ORLANDO, Fla. -- The Los Angeles Clippers were distraught and dejected, stunned after losing two things Tuesday night.
Their game to the Orlando Magic. Their general manager Mike Dunleavy.
The way both happened caught them by surprise.
Dwight Howard had 22 points and 15 rebounds to help the Magic roll past the Clippers 113-87 to tie a season high with their sixth straight victory.
After Los Angeles announced in the middle of the game that Dunleavy and the team were parting ways, interim coach Kim Hughes delivered the news to his players during his postgame speech.
"It's just like another monkey wrench in a roller-coaster season for us," said Clippers guard Baron Davis, who was nauseous, dizzy and had a stomachache earlier in the day.
The Magic left the Clippers just as woozy.
"I liked the way we approached the game coming off a big win the other night," Magic coach Stan Van Gundy said. "There was no letdown, especially in the second half. We played well and hard, and we didn't turn the ball over in the first half. It was just a mature, very solid approach."
Not so much for the Clippers.
Davis fought through the sickness that forced him to miss the morning shootaround. He came off the bench to finish with 16 points, and Chris Kaman added 12 as Los Angeles lost for the sixth time in the last seven games.
The announcement came barely a month after Dunleavy relinquished his head coaching duties to focus solely on being general manager.
"I thought Mike was going to focus on being the GM and that's what I thought was going to be the course of event.
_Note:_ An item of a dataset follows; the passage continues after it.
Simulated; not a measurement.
{"formula": "AgIn3Se5", "space_group": "P1", "property": "Seebeck coefficient against doping and temperature", "of": {"carriers": "electrons"}, "method": {"name": "Boltzmann equation at a constant relaxation time, on HSE06's bands with spin–orbit coupling, as our own script fitted them to its levels and r²SCAN's", "program": "The DFT code and BoltzTraP2 26.3.1", "known_error": "In our tests on 16 doped crystals with gaps under 1 eV in r²SCAN, it missed 66 measured coefficients by 20 μV/K in the median, and nine in ten by under 70."}, "notes": ["BoltzTraP2 interpolated the bands from 344 k-points that symmetry leaves distinct, and misses further points near the edges by about 2 meV.", "Each mass is that of one parabolic band with as many electrons and the same conductivity or Seebeck coefficient.", "The values without an axis are for grains of all orientations side by side. In so low a symmetry the axes are the conductivity's principal ones, which are found anew at each doping and temperature.", "While one sign of carrier conducts, the coefficient depends on how the relaxation time changes with energy, and not on its length. The second set of values has scattering in proportion to the density of states, which in doped crystals missed measurements by more, nearly always falling short, and sometimes had the wrong sign.", "The highest power factor is sought among the dopings of 10¹⁷ to 10²¹ per cm³ that give the coefficient the carriers' own sign, and leave the Fermi level within 0.5 eV of the gap.", "Doping only moves the Fermi level in the static crystal's bands, which is crude at 10²¹ per cm³. Phonon drag and polarons are left out, and whether the crystal can be so doped or so heated isn't calculated.", "The remaining notes are on the crystal's structure and ground state.", "r²SCAN+rVV10 puts Cu's and Ag's filled d levels too high, so such a compound's gap is typically 0.6 to 1.1 eV too narrow, and can close."], "caution": "Some of these results are doubtful; see the notes after them.", "structure": {"cell": {"a": 5.833, "b": 7.163, "c": 7.208, "alpha": 80.8, "beta": 66.04, "gamma": 66.03}, "sites": [["Ag", "1a", 0, 0, 0], ["In", "1a", 0.3984, 0.7922, 0.3633], ["In", "1a", 0.5587, 0.1981, 0.5701], ["In", "1a", 0.7773, 0.5779, 0.789], ["Se", "1a", 0.1489, 0.3124, 0.9047], ["Se", "1a", 0.324, 0.6545, 0.0926], ["Se", "1a", 0.4916, 0.1216, 0.2652], ["Se", "1a", 0.7741, 0.4806, 0.4541], ["Se", "1a", 0.9285, 0.8963, 0.6819]], "relaxed_in": "r²SCAN+rVV10", "starting_structure": "a guess, made by putting other elements into another crystal's structure, and relaxing or resizing it with learned potentials"}, "values": {"net_doping_per_cm3": [1e+18, 1e+19, 1e+20, 1e+21], "seebeck_coefficient_microvolt_per_K": {"300 K": [-238, -86, -24, null], "600 K": [-330, -152, -48, null], "900 K": [-387, -201, -71, null]}, "seebeck_coefficient_with_scattering_by_density_of_states_microvolt_per_K": {"300 K": [-187, -49, -4, null], "600 K": [-272, -99, -9, null], "900 K": [-324, -140, -18, null]}, "seebeck_coefficient_by_axis_microvolt_per_K": {"best conducting": {"300 K": [-238, -85, -24, null], "600 K": [-330, -152, -48, null], "900 K": [-387, -201, -71, null]}, "second": {"300 K": [-238, -85, -23, null], "600 K": [-329, -151, -47, null], "900 K": [-386, -200, -70, null]}, "third": {"300 K": [-239, -86, -24, null], "600 K": [-330, -152, -48, null], "900 K": [-388, -202, -72, null]}}, "conductivity_over_relaxation_time_1e18_per_ohm_m_s": {"300 K": [0.2, 1.8, 12, null], "600 K": [0.18, 1.7, 12, null], "900 K": [0.16, 1.6, 11, null]}, "conductivity_over_relaxation_time_by_axis_1e18_per_ohm_m_s": {"best conducting": {"300 K": [0.21, 1.9, 13, null], "600 K": [0.19, 1.8, 12, null], "900 K": [0.17, 1.6, 12, null]}, "second": {"300 K": [0.2, 1.8, 12, null], "600 K": [0.19, 1.7, 12, null], "900 K": [0.17, 1.6, 12, null]}, "third": {"300 K": [0.18, 1.6, 11, null], "600 K": [0.17, 1.5, 11, null], "900 K": [0.15, 1.4, 11, null]}}, "undoped_seebeck_coefficient_microvolt_per_K": {"900 K": -533}, "undoped_seebeck_coefficient_with_scattering_by_density_of_states_microvolt_per_K": {"900 K": -717}, "undoped_seebeck_coefficient_by_axis_microvolt_per_K": {"best conducting": {"900 K": -436}, "second": {"900 K": -544}, "third": {"900 K": -643}}, "undoped_conductivity_over_relaxation_time_1e18_per_ohm_m_s": {"900 K": 0.0017}, "undoped_conductivity_over_relaxation_time_by_axis_1e18_per_ohm_m_s": {"best conducting": {"900 K": 0.0018}, "second": {"900 K": 0.0017}, "third": {"900 K": 0.0015}}, "undoped_carriers_of_each_sign_per_cm3": {"900 K": 8700000000000000.0}, "fermi_level_above_the_conduction_band_bottom_eV": {"300 K": [0.0, 0.11, 0.44, null], "600 K": [-0.06, 0.09, 0.43, null], "900 K": [-0.15, 0.05, 0.41, null]}, "conductivity_mass_in_electron_masses": {"300 K": [0.14, 0.16, 0.24, null], "600 K": [0.16, 0.17, 0.24, null], "900 K": [0.17, 0.18, 0.25, null]}, "seebeck_mass_in_electron_masses": {"300 K": [0.13, 0.14, 0.17, null], "600 K": [0.14, 0.14, 0.17, null], "900 K": [0.15, 0.15, 0.18, null]}, "highest_power_factor_over_relaxation_time_1e10_W_per_m_K2_s": {"300 K": 1.4, "600 K": 3.9, "900 K": 6.9}, "doping_at_that_power_factor_per_cm3": {"300 K": 4e+18, "600 K": 1e+19, "900 K": 3e+19}, "seebeck_coefficient_at_that_power_factor_microvolt_per_K": {"300 K": -132, "600 K": -137, "900 K": -138}, "gap_of_these_bands_eV": 1.28}, "ground_state": {"method": "r²SCAN+rVV10", "program": "dft", "energy_above_hull_meV_per_atom": 1, "magnetic_order": "none"}, "notes_on_the_results": {"notes": ["The bands are r²SCAN's, corrected by a fit to HSE06's own levels at 44 k-points. Near the edges the fit misses a point that is left out of it by about 3 meV, on average.", "The bands have a gap of 1.28 eV, against a gap of 0.86 eV in r²SCAN with spin–orbit coupling.", "Within 0.3 eV of their bottom, the conduction bands have minima at Γ (one valley).", "The undoped values hang on the gap, and the coefficient above all on the assumption that electrons and holes have the same relaxation time. At 900 K they hold only for a perfect crystal, since a real one's defects can outnumber so few carriers. At 300 and 600 K the gap is too wide for the sums to give them.", "A null Seebeck coefficient at one doping is where the Fermi level would lie over 0.5 eV beyond the gap, which wasn't calculated."]}, "run_times": {"this_property": ["r²SCAN single point (9 atoms, 48 k-points): 26 s on 4 vCPUs (AMD EPYC).", "r²SCAN single point (9 atoms, 210 k-points): 21 s on 16 vCPUs (AMD EPYC).", "r²SCAN single point with band energies (9 atoms, 120 k-points, bands at 301 k-points): 38 s on 16 vCPUs (AMD EPYC).", "r²SCAN single point with band energies (9 atoms, 120 k-points, bands at 7 k-points): 48 s on 4 vCPUs (AMD EPYC).", "r²SCAN+SOC single point with band energies, 7 runs (9 atoms, 80 k-points): from 35 s (bands at 7 k-points) to 1.7 min (bands at 80 k-points) on 16 vCPUs (Intel Xeon), summing to 8.5 min.", "Gaussian-process model of a hybrid's correction to the bands, 3 runs: 1 s each on 4 vCPUs (AMD EPYC), summing to 3 s.", "HSE06+SOC single point with band energies, 3 runs (9 atoms, 3×3×3 k-mesh, light settings): from 2.7 min to 3.2 min (both of those: bands at 9 k-points) on 32 vCPUs (Intel Xeon), summing to 8.9 min.", "BoltzTraP2, band interpolation and Boltzmann transport (9 atoms, 10 bands, 344 irreducible k-points): 5 s on 4 vCPUs (AMD EPYC).", "BoltzTraP2, band interpolation and search for valleys (9 atoms, 10 bands, 344 irreducible k-points): 4 s on 4 vCPUs (AMD EPYC).", "Together these used 7.4 vCPU-hours."]}}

I'm a little bit shocked it occurred," Hughes said.
His team's play on the court reinforced a long-standing view in Los Angeles: They're not the Lakers.
Los Angeles' other team didn't have as much effort or offer as much talent to slow down Orlando as the Lakers did in a back-and-forth finish Sunday. The Clippers had little intensity and allowed the Magic to put this one away early, turning things into a highlight show.
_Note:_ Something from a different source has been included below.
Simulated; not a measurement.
{"formula": "Ba2Cu2P2Te2O13", "space_group": "C2/c", "property": "magnetic ordering temperature, exchange couplings and magnons", "method": {"name": "r²SCAN+U (U = 3 eV on Cu) fit to collinear orders' energies, with a classical Monte Carlo", "program": "The DFT code and UppASD 6.0.2", "known_error": "Our tests had too few crystals with such spins to give its error."}, "notes": ["These values belong to the calculated collinear order, which may well not be the real one, and another order would have others.", "The couplings are from the energies of collinear orders, with the relaxed crystal held. 23 runs were made, in cells of up to 84 atoms. The k-meshes have 8 to 18 points.", "Without a U, this fit gave KCuF₃ five times its measured temperature, so with spins on Cu its temperatures may be far too high.", "The model leaves out anisotropy, which can hold a collinear order against a small gain.", "The Curie–Weiss temperature is much rougher than an ordering temperature, and can have the wrong sign where couplings compete.", "A coupling's neighbours are the number of such pairs that an atom of its first site has, on average.", "With the same couplings, quantum spins S would have mean-field and Curie–Weiss temperatures (S + 1)/S times as large as these classical ones.", "With a U the couplings and magnons may still be too strong. Classical spins order too low, which can hide that in the temperature.", "An element's sites are numbered as they come in the structure.", "The values leave out spin–orbit coupling.", "The remaining notes are on the crystal's structure and ground state.", "In our tests on ten oxides and oxychlorides of divalent Cu, the gap in r²SCAN with a U missed measured ones by 0.4 eV on average, and was from 1.0 too narrow to 0.4 too wide.", "r²SCAN+U can choose the wrong magnetic order, or give one to a crystal that really has none."], "caution": "Some of these results are doubtful; see the notes after them.", "values": {"curie_temperature_K": null, "mean_field_temperature_K": null, "curie_weiss_temperature_K": -27, "model_keeps_the_order": false, "magnon_bandwidth_meV": null, "mean_spins_with_what_they_induce_μB": {"Cu1": 1.0, "Cu2": 1.0}, "chief_couplings": [{"pair": "Cu1–Cu2", "distance_Å": 5.34, "neighbours": 2, "spins": "opposed", "J_meV": -3.25}, {"pair": "Cu1–Cu2", "distance_Å": 6.17, "neighbours": 2, "spins": "opposed", "J_meV": 0.02}, {"pair": "Cu1–Cu2", "distance_Å": 9.4, "neighbours": 2, "spins": "opposed", "J_meV": 0.01}, {"pair": "Cu2–Cu2", "distance_Å": 5.4, "neighbours": 2, "spins": "parallel", "J_meV": -0.02}, {"pair": "Cu2–Cu2", "distance_Å": 6.46, "neighbours": 2, "spins": "parallel", "J_meV": -0.01}, {"pair": "Cu2–Cu2", "distance_Å": 9.2, "neighbours": 2, "spins": "parallel", "J_meV": -0.45}, {"pair": "Cu1–Cu1", "distance_Å": 5.89, "neighbours": 4, "spins": "parallel", "J_meV": 0.03}, {"pair": "Cu1–Cu1", "distance_Å": 9.22, "neighbours": 2, "spins": "parallel", "J_meV": -0.25}]}, "structure": {"cell": {"a": 17.677, "b": 7.352, "c": 9.201, "beta": 100.07}, "sites": [["Ba", "8f", 0.1438, 0.1304, 0.6072], ["Cu", "4c", 0.25, 0.25, 0], ["Cu", "4e", 0, 0.1919, 0.25], ["P", "8f", 0.1638, 0.334, 0.268], ["Te", "8f", 0.0587, 0.3453, 0.9291], ["O", "4e", 0, 0.7834, 0.25], ["O", "8f", -0.0001, 0.207, 0.4604], ["O", "8f", 0.1112, 0.1692, 0.2891], ["O", "8f", 0.1154, 0.4719, 0.163], ["O", "8f", 0.1411, 0.1866, 0.9297], ["O", "8f", 0.1966, 0.4157, 0.4177], ["O", "8f", 0.2315, 0.2585, 0.1996]], "relaxed_in": "r²SCAN+U (U = 3 eV on Cu)", "starting_structure": "a measured one from the Crystallography Open Database"}, "ground_state": {"method": "r²SCAN+U", "program": "dft", "energy_above_hull_meV_per_atom": 0, "magnetic_order": "ferrimagnetic"}, "notes_on_the_results": {"notes": ["They are fitted to E = −Σ J e·e over pairs of unit vectors, so a positive J favours parallel spins. There are 15 couplings, out to 9.4 Å, which take in those of longer bonds. Of the couplings, 7 are too small to tell from none, and taken as none. The fit misses the energies by 0.01 meV per spin, where those energies span 7.3 meV per spin. One of the orders lies 0.72 meV per spin below the calculated order.", "All of one atom's couplings add up to: Cu1 +6.05, Cu2 +5.48 meV. In such a sum each counts as positive where it favours this order. In the model, parallel spins lie 6.4 meV per spin above this order, with the structure held.", "Cooled in UppASD, the model ends in a spiral or canted state, 0.72 meV per spin below this order. That gain is 19.9% of the cooled state's energy. In that state the Cu2–Cu2 pairs at 9.20 Å that are parallel in this order have a mean cosine of −1.00, and the Cu1–Cu1 pairs at 9.22 Å that are parallel in this order have a mean cosine of −1.00.", "In a classical Monte Carlo (UppASD) the cooled state orders at 7.4 K, against 28 K in mean field. Since that state isn't the collinear order that was calculated, neither of its temperatures is given as a value. In one direction its order has next to no stiffness, since its layers or chains are hardly coupled or since couplings cancel, and a lone layer or chain of such spins never quite orders. So the Monte Carlo's figure is only an estimate: the temperature at which the order spreads across the finite sample that was simulated, or across one of its layers. Whether and where the real crystal orders would depend on its anisotropy and on quantum fluctuations, which are left out.", "The remaining notes are on the crystal's structure and ground state.", "Its opposed Cu moments are equal, as in an antiferromagnet, and it counts as ferrimagnetic only because no symmetry relates their sites."]}, "run_times": {"this_property": ["r²SCAN+U single point, 23 runs (spin-polarised): from 19 s (42 atoms, 18 k-points) to 67 s (84 atoms, 12 k-points) on 16 vCPUs, summing to 17 min.", "UppASD, classical Heisenberg Monte Carlo temperature scan with the model's ground state (4 spins and 24 couplings per cell, supercells of some thousands of spins): 63 s on 16 vCPUs (Intel Xeon).", "Together these used 4.9 vCPU-hours."]}}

It was hardly a shocker that Howard led the way -- except for the way he did.
Sure, Howard had his blocks, swatting one of Drew Gooden's shots into the seats near the Clippers' bench. And he had his dunks, hustling on one play to beat Kaman down court and finish with a two-handed slam.
But his ballhandling skills? That one surprised everybody.
The All-Star center took a rebound and led a fast break late in the second quarter. He made a quick dribble down the lane before he dished to Brandon Bass for a dunk, bringing a crowd that had exhausted itself two days earlier back to its feet.
"For a second, I thought I was Magic [Johnson]," Howard joked.
Howard spread his arms wide mimicking an airplane in celebration, smiling, laughing, rousing the fans in a game that otherwise lacked drama. The play highlighted a big first half for the Magic and their big man, with Howard's 18 points and 11 rebounds -- playing all 24 minutes -- before intermission giving them a 67-41 lead.
It was obvious Van Gundy wanted to seal the victory quickly. He played Howard the first 32 minutes before relieving his star center for good.
"It may not look like it, but I played my normal minutes. I just played them all together," Howard said. "I was a little winded from my coast-to-coast, but other than that, I was good."
And the minutes were far too much for the Clippers.
"They just did whatever they wanted to," Davis said. "It wasn't a game."
Like so many others for the Clippers.
Gooden makes his home in the Orlando area, but getting to sleep in his own bed Monday night was more than just a perk. Gooden, who has had two stints with the Magic and shuffled around the league the last eight years, said this is the first season he hasn't taken his bed to his new team's city. "The bed was so good, I took two naps today," he said. ... Magic small forward Matt Barnes and reserve center Adonal Foyle both celebrated birthdays Tuesday. Barnes turned 30, and Foyle is now 35.